How do you find the x coordinates of all points of inflection, final all discontinuities, and find the open intervals of concavity for `y=x^3+9x^2+24x+22`?

Answer 1

The point of inflexion is at `(-3,4)`
Maximum is at `(-4,6)`
Minimum is at `(-2,2)`

Explanation:

We start by calculating the derivatives.
`y=x^3+9x^2+24x+22`
Since this is a polynomial function with no denominators, there are no discontinuities.
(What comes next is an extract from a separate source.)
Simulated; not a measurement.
{"formula": "KCoTiSe3", "space_group": "P2_1/m", "property": "orbital make-up of the electronic states", "method": {"name": "r²SCAN, with Löwdin's projections of the states", "program": "our DFT code", "known_error": "In our tests on 61 crystals, our DFT code and VASP agreed within 0.05 eV on a centre and 1 point on a share nine times in ten, but another choice of orbitals often changes a share by 10 to 60% of itself, and typically moves a centre by 0.1 eV, or by 0.3 for an early metal's d and 0.7 for a metal's p."}, "notes": ["Our DFT code projects the states on free atoms' orbitals, made orthogonal by Löwdin's method, and our own script averages over energy, so counts and shares are approximate.", "A shell's centre is the mean energy of the middle 80% of its filled states, over all its element's atoms, and its marks are the means around their 10% and 90% points. Its count includes its share of the bonds, so a formally empty shell has one too.", "Energies are from the valence-band top, and states are counted down to −12 eV, or −17 for K 3p, Ti 3d and Se 4p. A shell may have gaps between its marks, so its centre is a mean and needn't be a level. Weight in a distant band can pull a mark far out, and the centre too.", "The shares of the highest filled and the lowest empty state are means over any states that are degenerate with them. Those within 0.3 eV can differ, since a flatter band nearby can outweigh that state.", "The rest of the states lies in shells that aren't named, such as most elements' outer s, or in no orbital, as between the atoms. Most metals' empty p shells aren't projected on, so their neighbours' counts and shares take in part of that weight.", "These states are calculated without spin–orbit coupling, which would split Se 4p.", "The remaining notes are on the crystal's structure and ground state.", "r²SCAN's large moments can open a gap in a chalcogenide or pnictide of Fe, Co or Ni that is really a metal, as FeSe is, though a real gap may also be over twice as wide.", "r²SCAN can choose the wrong magnetic order, or give one to a crystal that really has none."], "caution": "The crystal's structure or ground state is in some doubt; see the notes after the results.", "structure": {"cell": {"a": 8.589, "b": 3.728, "c": 9.549, "beta": 113.27}, "sites": [["K", "2e", 0.2358, 0.25, 0.254], ["Co", "2e", 0.0789, 0.25, 0.607], ["Ti", "2e", 0.6923, 0.25, 0.1648], ["Se", "2e", 0.1144, 0.25, 0.8654], ["Se", "2e", 0.5313, 0.25, 0.8628], ["Se", "2e", 0.7717, 0.25, 0.4497]], "relaxed_in": "r²SCAN", "starting_structure": "a calculated one from the Alexandria database"}, "values": {"filled_shells": {"K 3p": {"electrons_per_atom": 6.0, "centre_eV": -14.61, "lower_mark_eV": -14.8, "upper_mark_eV": -14.3}, "Co 3d": {"electrons_per_atom": 7.7, "centre_eV": -2.42, "lower_mark_eV": -4.5, "upper_mark_eV": -0.7}, "Ti 3d": {"electrons_per_atom": 2.7, "centre_eV": -2.69, "lower_mark_eV": null, "upper_mark_eV": -0.6}, "Se 4p": {"electrons_per_atom": 4.8, "centre_eV": -3.29, "lower_mark_eV": -5.1, "upper_mark_eV": -1.3}}, "shares_within_0.3_eV_of_the_valence_band_top_percent": {"Co 3d": 38, "Se 4p": 35, "Ti 3d": 24, "the rest": 4}, "shares_within_0.3_eV_of_the_conduction_band_bottom_percent": {"Ti 3d": 74, "Co 3d": 11, "Se 4p": 10, "the rest": 6}, "shares_of_the_highest_filled_state_percent": {"Se 4p": 43, "Ti 3d": 30, "Co 3d": 24, "the rest": 3}, "shares_of_the_lowest_empty_state_percent": {"Ti 3d": 77, "Co 3d": 8, "Se 4p": 7, "the rest": 8}}, "ground_state": {"method": "r²SCAN", "program": "our DFT code", "energy_above_hull_meV_per_atom": 0, "magnetic_order": "antiferromagnetic"}, "notes_on_the_results": {"notes": ["Part of Ti 3d lies far down, among the s bands, which pull its lower mark down to −6.6 eV, so that isn't given as a value.", "The highest energy at which K 3p holds most of the states is −14.40 eV, with no empty range between that and the next filled states.", "The remaining notes are on the crystal's structure and ground state.", "Against the structure on which the magnetic orders were first compared, the lowest one's relaxation strains the crystal by up to 1.1% and shifts atoms by up to 0.12 Å."]}, "run_times": {"this_property": ["Our DFT code, r²SCAN single point with density of states (12 atoms, 128 k-points, 735-point k-mesh for the density of states, spin-polarised): 3.2 min on 16 vCPUs (Intel Xeon)."]}}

The curve is continuous.
`dy/dx=3x^2+18x+24`
For maximum and minimum `dy/dx=0`
So `3x^2+18x+24=0` `=>` `x^2+6x+8=0`
`=>` `(x+2)(x+4)=0` so `x=-2` and `x=-4`
Between `-oo and -4` `dy/dx` is positive and the curve is increasing
Between `-4 and -2` `dy/dx` is negative and the curve is decreasing
Between `-2and +oo` `dy/dx` is positive and the curve is increasing
So we have a maximum when `x=-4`
and a minimum when `x=-2`
to find points of inflexions, we calculate `(d^2y)/dx^2`
So `(d^2y)/dx^2=6x+18` `=>` `x=-3`

graph{x^3+9x^2+24x+22 [-20, 20, -10, 10]}